### What you need to do
List every distinct value that the first dump produces in the JIRA message on PIG-1711, giving each one once, in order of appearance and without parentheses.

### Exercise passage
*** Block opens ***
[
https://issues.apache.org/jira/browse/PIG-1711?page=com.atlassian.jira.plugin.system.issuetabpanels:all-tabpanel
]
Corinne Chandel resolved PIG-1711.
----------------------------------
Resolution: Fixed
Built In Functions doc updated.
BinStorage section updated with new information.
Patch will be submitted under Pig-1772.
> Document BinStorage behaviour
> ------------------------------
>
> Key: PIG-1711
> URL: https://issues.apache.org/jira/browse/PIG-1711
> Project: Pig
> Issue Type: Bug
> Components: documentation
> Affects Versions: 0.6.0, 0.7.0
> Reporter: Viraj Bhat
> Assignee: Corinne Chandel
> Fix For: 0.9.0
>
>
> We need to document some features of BinStorage that can cause indeterminate
> results.
> I have a Pig script of this type:
> {code}
> raw = load 'sampledata' using BinStorage() as (col1,col2, col3);
> --filter out null columns
> A = filter raw by col1#'bcookie' is not null;
> B = foreach A generate col1#'bcookie' as reqcolumn;
> describe B;
> --B: {regcolumn: bytearray}
> X = limit B 5;
> dump X;
> B = foreach A generate (chararray)col1#'bcookie' as convertedcol;
> describe B;
> --B: {convertedcol: chararray}
> X = limit B 5;
> dump X;
> {code}
> The first dump produces:
> (36co9b55onr8s)
> (36co9b55onr8s)
> (36hilul5oo1q1)
> (36hilul5oo1q1)
> (36l4cj15ooa8a)
> The second dump produces:
> ()
> ()
> ()
> ()
> ()
> So we need to write correct documentation on why this happens. One good
> explanation seems to be:
> According to Alan:
> BinStorage should not track data lineage. In the case where Pig is using
> BinStorage (or whatever) for moving data between MR jobs then Pig can figure
> out the correct cast function to use and apply it. For cases such as the one
> here where users are storing data using BinStorage and then in a separate Pig
> Latin script reading it (and thus loosing the type information) it is the
> users responsibility to correctly cast the data before storing it in
> BinStorage.
--
This message is automatically generated by JIRA.
*** Block closes ***
### Available data
*** Block opens ***
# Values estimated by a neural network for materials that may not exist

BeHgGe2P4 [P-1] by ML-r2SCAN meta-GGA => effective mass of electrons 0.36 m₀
*** Block closes ***
### Response to the exercise
- 36co9b55onr8s
- 36hilul5oo1q1
- 36l4cj15ooa8a